Kevin Ogorzalek recently bought a condo in Pleasant Plains after years… (Linda Davidson/THE WASHINGTON…)
Paying $700 a month plus utilities for a three-way share in Mount Pleasant might seem too good to give up to the average District renter. Not Kevin Ogorzalek.
Living in that apartment for the past five years was indeed a money saver for the 29-year-old Chicago native, but every dollar — $30,000 to be exact — was tucked away with the intention of one day buying a home. And Ogorzalek did just that last month, closing on a two-bedroom, two-bathroom condominium at 2910 Georgia Ave. NW in Pleasant Plains.
The $350,000 unit, near Howard University, offers sweeping views of the Basilica of the National Shrine of the Immaculate Conception and the Washington Monument. Ogorzalek, a program officer for World Wildlife Fund, was seduced by the location, but drawn into the new four-story building by the value.

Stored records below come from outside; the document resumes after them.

First-principles data

NbSnS4 in C2/m, no. 12, 2D form, 1L by DFT (PBE) → electronic DOS in a window of about ±0.2 eV centered on the Fermi energy 0.455 states/eV per atom
TaNbAsP in Imm2, no. 44 by DFT (PBEsol) → electronic DOS in a window of about ±0.2 eV centered on the Fermi energy 0.170 states/eV per atom, mean carrier speed at the Fermi energy 3.390 10⁵ m/s
FeCoTe2 in Imm2, no. 44, (100) slab, 7.9 Å thick film by RPBE (remark: doubtful) → electronic DOS in a window of about ±0.2 eV centered on the Fermi energy 0.795 states/eV per atom, spin polarization P close to the Fermi level -11.77 %, largest local spin magnetic moment μ_spin 2.001 Bohr magnetons
hcp metallic lithium, (0001) slab, 7.6 Å thick film by RPBE → electronic DOS in a window of about ±0.2 eV centered on the Fermi energy 0.524 states/eV per atom
BeOs2Si, (110) film, about 8 Å thick (on the ordered crystal's own axes), with V for the outermost Be by DFT (PBE) → electronic DOS in a window of about ±0.2 eV centered on the Fermi energy 0.686 states/eV per atom
η2-AlCu, (010) slab, 6.0 Å thick film by DFT (r2SCAN) (remark: doubtful) → electronic DOS in a window of about ±0.2 eV centered on the Fermi energy 0.329 states/eV per atom
TaMo2 in Cmcm, no. 63, (001) slab, 9.0 Å thick film by DFT (PBEsol) (remark: doubtful) → electronic DOS in a window of about ±0.2 eV centered on the Fermi energy 0.767 states/eV per atom
Cu2Al5 in P-1, (010) surface, 5.7 Å film by DFT (PBE) → electronic DOS in a window of about ±0.2 eV centered on the Fermi energy 0.416 states/eV per atom
NiCuAl2 in P4/mmm, (110) surface, 4.1 Å film by WC → electronic DOS in a window of about ±0.2 eV centered on the Fermi energy 0.365 states/eV per atom
LaNiZn in P-62m, no. 189 by DFT (PBE) → electronic DOS in a window of about ±0.2 eV centered on the Fermi energy 0.724 states/eV per atom
Sr2MnO4, (001)-oriented film, ≈12 Å thick, Sr → Pb substitution at the outermost Sr sites by DFT (r2SCAN) → electronic DOS in a window of about ±0.2 eV centered on the Fermi energy 0.088 states/eV per atom, spin polarization P close to the Fermi level 85.11 %, largest local spin magnetic moment μ_spin 2.817 Bohr magnetons
Pb, (0001) film, about 15 Å thick, with Sn for the outermost Pb by DFT (r2SCAN) → electronic DOS in a window of about ±0.2 eV centered on the Fermi energy 0.628 states/eV per atom
Ru5Rh2 in C2/m, (100) surface, 8.8 Å film by DFT (r2SCAN) → electronic DOS in a window of about ±0.2 eV centered on the Fermi energy 1.213 states/eV per atom
Mo2CoS4 in C2/m, (001) surface, 5.4 Å film by DFT (PBE) → electronic DOS in a window of about ±0.2 eV centered on the Fermi energy 0.947 states/eV per atom
rock-salt hafnium mononitride in Fm-3m, no. 225, (001) slab, 4.5 Å thick film by PBE+rVV10L → electronic DOS in a window of about ±0.2 eV centered on the Fermi energy 0.479 states/eV per atom
Zr2TiN3 in P-3m1, no. 164, (10-10) slab, 10.9 Å thick film by DFT (PBEsol) → electronic DOS in a window of about ±0.2 eV centered on the Fermi energy 0.379 states/eV per atom
CsAgF3 in I4/mcm, no. 140, (100) slab, 6.3 Å thick film by WC → electronic DOS in a window of about ±0.2 eV centered on the Fermi energy 0.199 states/eV per atom
calcium pernitride in I4/mmm, no. 139, (100) slab, 5.4 Å thick film by DFT (PBEsol) → electronic DOS in a window of about ±0.2 eV centered on the Fermi energy 0.618 states/eV per atom
Co2NiSi6 in P-3m1, no. 164, (11-20) slab, 7.5 Å thick film by DFT (PBEsol) → electronic DOS in a window of about ±0.2 eV centered on the Fermi energy 0.521 states/eV per atom
LaRu2Si2 in I4/mmm, no. 139, (101) slab, 3.9 Å thick film by DFT (PBE) → electronic DOS in a window of about ±0.2 eV centered on the Fermi energy 0.699 states/eV per atom
NiCu4, (001)-oriented film, ~11 Å thick ({311} of the parent cubic lattice), outermost Cu replaced by Ag by BLYP → electronic DOS in a window of about ±0.2 eV centered on the Fermi energy 0.464 states/eV per atom
B2 AgCd, (110) slab, 11.7 Å thick film by r2SCAN+D3(BJ) → electronic DOS in a window of about ±0.2 eV centered on the Fermi energy 0.357 states/eV per atom
ReRu in R-3m, no. 166, (10-10) slab, 6.3 Å thick film by RPBE → electronic DOS in a window of about ±0.2 eV centered on the Fermi energy 1.010 states/eV per atom
NiSiAs in F-43m, no. 216, (110) slab, 3.9 Å thick film by DFT (LDA) → electronic DOS in a window of about ±0.2 eV centered on the Fermi energy 0.689 states/eV per atom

“With the location, I could rent it if I needed to . . . move outside of D.C. and not take a bath on the mortgage. That really helped put my mind at easy about the purchase,” he said. “Plus the mortgage rate was pretty sweet.”
Ogorzalek is part of what some analysts and real estate professionals see as the beginning of the reversal in the trend toward renting that defined Washington’s housing market during the downturn. Record low mortgage rates and stable housing prices are enticing more young professionals to buy in the area, but is it really the best time?
A new analysis by research firm Capital Economics this week found that U.S. median mortgage payments have reached the same price as median rental payments.
In the Washington area, rents are going up, climbing 3.7 percent for the 12 months ending September and averaging $1,708 a month in 2011, according to Alexandria research firm Delta Associates. Local landlords have raised rents an average 3.7 percent a year since 2006. With low vacancy and limited supply, landlords will continue to have the upper hand until new projects are delivered in the next two years.
Meanwhile, condominiums saw a 3.3 percent decline in prices for new condos and a 3.9 percent decrease for existing units, according to Delta Associates. Area prices for single-family homes rose 2.4 percent, to $330,000, according to Real Estate Business Intelligence, a subsidiary of the local multiple listing service.
For many young professionals, buying a first home is part of the American dream. But that dream now has to factor in a number of other moving parts about whether it will pay off as an investment.
Mortgage rates on the average 30-year loan fell below 4 percent this month for the first time ever, which makes buying more attractive. But lawmakers looking to reduce the nation’s deficit are revisiting an idea to modify mortgage interest tax deductions, which could deliver a substantial blow to homeowners’ pocketbooks. Meanwhile, the outlook for improvement in the local housing market remains unclear. Economic indicators suggest that the recovery is limping along, and some economists warn of a dreaded “double dip” recession.
Moody’s Analytics considers houses in the Washington area still expensive relative to renting. The firm pegged Washington’s rent ratio — the sale price of a house divided by the annual cost of renting an equivalent property — at 16.7 for the second quarter, compared to a long-run average of 13. A ratio below 15 typically means owning is cheaper than renting.
“My guess is when you go to some of these areas where prices have really collapsed, like the outlying suburbs, you’re probably seeing ratios as low as 12,” said Dean Baker, co-director of the Center for Economic and Policy Research in the District.
But, he said, “anyone expecting values to return back to their 2005 or 2006 peak . . . we have a long time to wait before we get to that. House prices will more or less rise in step with inflation.”
The case for buying
Homeownership took a hit in the wake of the housing crisis, but the foundation remains, as illustrated by the moderate rebound in purchases. Pending sales of single-family homes in the Washington area were up 12.4 percent last month compared to the previous year and 11.7 percent ahead of the five year average, according to Real Estate Business Intelligence.
First-time home buyers in the District are eligible for tax credits if they purchase by the end of the year. Maryland has an ongoing tax credit for home buyers. Virginia does not offer a similar tax credit.
Lawmakers are considering increasing down payment requirements, which would make buying more difficult. For now, however, there are still incentives and programs to help property virgins.
At a recent housing fair in Ballston, Lyndsey McFail, 24, was surprised to learn she could make up to $120,000 a year and still qualify for the Virginia Housing Development Authority’s FHA Plus home loan for first-time buyers. Borrowers can put down as little as 1 percent of the sales price.